Isn’t it difficult for men to be honest about what we think about these issues because, in the social media era, there’s this idea that if you say something in public—and make a mistake—it’s going to last forever? I think so. I mean, even The Coven—it’s sort of a weird idea that The Coven is doing a study about men. Some people might not like that. 

Would it be offensive to you if a man wrote a study about women in the workplace? Not if the methodology was strong. This is a large quantitative study, so this isn’t about my voice and what I think about this issue; this is about what 2,000 men told us, what they’re experiencing. So, I’m reporting the news—here’s what we heard from all of these men. And based on what I know how to do as a part of my work with The Coven, I can say, “Here are a few ideas about what we could do differently, because there are some concerning findings from this particular study.” 
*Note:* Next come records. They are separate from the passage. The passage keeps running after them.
Relaxed structures: R-3m KLuS2(0001) on P63/mmc WSe2(0001)

6 cells of KLuS2(0001) on 8 of WSe2(0001), with [1-100] along [11-20]; the film is strained by −3.0% and −3.0% in the plane and +2.2% along its normal. The learned potential PET-MAD placed the film on the substrate, for up to three pairs of terminations. DFT then relaxed up to 6 Å on each side of the interface, with the rest of the substrate held and the rest of the film rigid, and the same atoms of each slab alone.

The interface (18 K, 18 Lu, 36 S, 64 Se and 32 W atoms), relaxed in r2SCAN+rVV10:
168
Lattice="6.5986 0 0 0 11.4292 0 0 0 61.44" pbc="T T F"
Se 1.656 0.946 6.885
Se 4.955 0.946 6.885
Se 0.006 3.803 6.885
Se 3.306 3.803 6.885
Se 1.656 6.66 6.885
Se 4.955 6.66 6.885
Se 0.006 9.518 6.885
Se 3.306 9.518 6.885
W 0.004 1.898 8.548
W 3.303 1.898 8.548
W 1.653 4.755 8.548
W 4.953 4.755 8.548
W 0.004 7.613 8.548
W 3.303 7.613 8.548
W 1.653 10.47 8.548
W 4.953 10.47 8.548
Se 1.653 0.945 10.209
Se 4.953 0.945 10.209
Se 0.004 3.803 10.209
Se 3.303 3.803 10.209
Se 1.653 6.66 10.209
Se 4.953 6.66 10.209
Se 0.004 9.517 10.209
Se 3.303 9.517 10.209
Se 0 1.905 13.525
Se 3.299 1.905 13.525
Se 1.65 4.762 13.525
Se 4.949 4.762 13.525
Se 0 7.619 13.525
Se 3.299 7.619 13.525
Se 1.65 10.477 13.525
Se 4.949 10.477 13.525
W 1.65 0.952 15.191
W 4.949 0.952 15.191
W 0 3.81 15.191
W 3.299 3.81 15.191
W 1.65 6.667 15.191
W 4.949 6.667 15.191
W 0 9.524 15.191
W 3.299 9.524 15.191
Se 0 1.905 16.857
Se 3.299 1.905 16.857
Se 1.65 4.762 16.857
Se 4.949 4.762 16.857
Se 0 7.619 16.857
Se 3.299 7.619 16.857
Se 1.65 10.477 16.857
Se 4.949 10.477 16.857
Se 1.65 0.952 20.066
Se 4.949 0.952 20.066
Se 0 3.81 20.066
Se 3.299 3.81 20.066
Se 1.65 6.667 20.066
Se 4.949 6.667 20.066
Se 0 9.524 20.066
Se 3.299 9.524 20.066
W 0 1.905 21.733
W 3.299 1.905 21.733
W 1.65 4.762 21.733
W 4.949 4.762 21.733
W 0 7.619 21.733
W 3.299 7.619 21.733
W 1.65 10.477 21.733
W 4.949 10.477 21.733
Se 1.65 0.952 23.399
Se 4.949 0.952 23.399
Se 0 3.81 23.399
Se 3.299 3.81 23.399
Se 1.65 6.667 23.399
Se 4.949 6.667 23.399
Se 0 9.524 23.399
Se 3.299 9.524 23.399
Se 0.002 1.897 26.629
Se 3.31 1.898 26.623
Se 1.664 4.761 26.634
Se 4.958 4.771 26.623
Se 0.007 7.617 26.647
Se 3.311 7.618 26.642
Se 1.661 10.467 26.647
Se 4.959 10.463 26.638
W 4.948 0.938 28.302
W 1.663 0.959 28.297
W 3.327 3.799 28.294
W 6.594 3.81 28.289
W 1.664 6.67 28.308
W 4.953 6.658 28.316
W 0.002 9.522 28.316
W 3.32 9.516 28.317
Se 6.594 1.907 29.944
Se 1.666 4.741 29.933
Se 3.311 1.904 29.971
Se 4.96 4.753 29.98
Se 0.009 7.609 29.98
Se 3.308 7.613 29.99
Se 1.665 10.489 29.959
Se 4.959 10.477 29.992
K 1.224 1.684 33.013
K 1.055 5.544 33.047
K 1.075 9.288 33.024
S 5.511 1.695 34.961
S 2.221 3.611 34.999
S 5.48 5.51 35.001
S 2.215 7.411 35.007
S 5.487 9.309 34.99
S 2.227 11.205 34.995
Lu 3.332 1.694 36.453
Lu 6.59 3.597 36.459
Lu 3.317 5.507 36.479
Lu 6.587 7.411 36.478
Lu 3.322 9.312 36.475
Lu 6.593 11.221 36.455
S 1.117 1.694 37.96
S 4.404 3.593 37.977
S 1.105 5.501 37.977
S 4.399 7.41 37.992
S 1.109 9.319 37.975
S 4.407 11.225 37.975
K 5.506 1.695 40.171
K 2.207 3.6 40.171
K 5.506 5.505 40.171
K 2.207 7.409 40.171
K 5.506 9.314 40.171
K 2.207 11.219 40.171
S 3.307 1.696 42.381
S 0.008 3.6 42.381
S 3.307 5.505 42.381
S 0.008 7.41 42.381
S 3.307 9.315 42.381
S 0.008 11.22 42.381
Lu 1.108 1.695 43.879
Lu 4.407 3.6 43.879
Lu 1.108 5.505 43.879
Lu 4.407 7.409 43.879
Lu 1.108 9.314 43.879
Lu 4.407 11.219 43.879
S 5.506 1.695 45.377
S 2.207 3.6 45.377
S 5.506 5.505 45.377
S 2.207 7.409 45.377
S 5.506 9.314 45.377
S 2.207 11.219 45.377
K 3.307 1.695 47.584
K 0.008 3.6 47.584
K 3.307 5.505 47.584
K 0.008 7.409 47.584
K 3.307 9.314 47.584
K 0.008 11.219 47.584
S 1.102 1.694 49.742
S 4.411 3.599 49.735
S 1.102 5.504 49.742
S 4.411 7.409 49.735
S 1.102 9.314 49.742
S 4.411 11.219 49.735
Lu 2.219 3.597 51.247
Lu 2.219 7.407 51.247
Lu 2.219 11.217 51.247
Lu 5.491 1.691 51.252
Lu 5.491 5.5 51.252
Lu 5.491 9.31 51.252
S 3.321 1.694 52.748
S 3.321 5.504 52.748
S 3.321 9.313 52.748
S 6.592 3.599 52.755
S 6.592 7.408 52.755
S 6.592 11.218 52.755
K 1.123 1.693 54.669
K 1.123 5.503 54.669
K 1.123 9.312 54.669

The strained slab of R-3m KLuS2(0001) alone (18 K, 18 Lu and 36 S atoms), relaxed in r2SCAN+rVV10:
72
Lattice="6.5986 0 0 0 11.4292 0 0 0 35.84" pbc="T T F"
K 1.103 1.695 7.154
K 1.104 5.506 7.155
K 1.104 9.312 7.155
S 5.492 1.695 9.025
S 2.228 3.6 9.028
S 5.492 5.505 9.025
S 2.228 7.409 9.03
S 5.492 9.314 9.025
S 2.228 11.219 9.028
Lu 3.329 1.695 10.523
Lu 6.591 3.6 10.52
Lu 3.329 5.504 10.524
Lu 6.591 7.409 10.52
Lu 3.329 9.315 10.524
Lu 6.591 11.219 10.52
S 1.116 1.695 12.006
S 4.405 3.6 12.018
S 1.116 5.505 12.007
S 4.405 7.41 12.019
S 1.116 9.315 12.007
S 4.405 11.22 12.019
K 5.511 1.695 14.214
K 2.212 3.6 14.214
K 5.511 5.505 14.214
K 2.212 7.41 14.214
K 5.511 9.315 14.214
K 2.212 11.22 14.214
S 3.312 1.696 16.423
S 0.012 3.601 16.423
S 3.312 5.506 16.423
S 0.012 7.411 16.423
S 3.312 9.316 16.423
S 0.012 11.22 16.423
Lu 1.113 1.695 17.921
Lu 4.412 3.6 17.921
Lu 1.113 5.505 17.921
Lu 4.412 7.41 17.921
Lu 1.113 9.315 17.921
Lu 4.412 11.22 17.921
S 5.511 1.695 19.419
S 2.212 3.6 19.419
S 5.511 5.505 19.419
S 2.212 7.41 19.419
S 5.511 9.315 19.419
S 2.212 11.22 19.419
K 3.312 1.695 21.626
K 0.012 3.6 21.626
K 3.312 5.505 21.626
K 0.012 7.41 21.626
K 3.312 9.315 21.626
K 0.012 11.22 21.626
S 1.107 1.695 23.784
S 4.416 3.6 23.777
S 1.107 5.505 23.784
S 4.416 7.409 23.777
S 1.107 9.314 23.784
S 4.416 11.219 23.777
Lu 5.495 1.691 25.294
Lu 2.224 3.598 25.29
Lu 5.495 5.501 25.294
Lu 2.224 7.407 25.29
Lu 5.495 9.31 25.294
Lu 2.224 11.217 25.29
S 3.326 1.694 26.79
S 6.597 3.599 26.797
S 3.326 5.504 26.79
S 6.597 7.409 26.797
S 3.326 9.314 26.79
S 6.597 11.218 26.797
K 1.128 1.693 28.711
K 1.128 5.503 28.711
K 1.128 9.313 28.711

But doesn’t the idea that identity should be the lens through which we view the world come from feminism? The idea that the patriarchy is harmful to everybody, to men, to women, comes from feminism. Feminism helps everybody, or it should help everybody. So, I think you have to look at these ideas not as “Men are the patriarchy, so men are the problem” but rather “Men have been hurt by this too.” And you see that so clearly in these open-ended responses. And you think, Well, let’s get them into this circle, then, so we can all find our way to a different future together. 

This interview has been edited for length and clarity.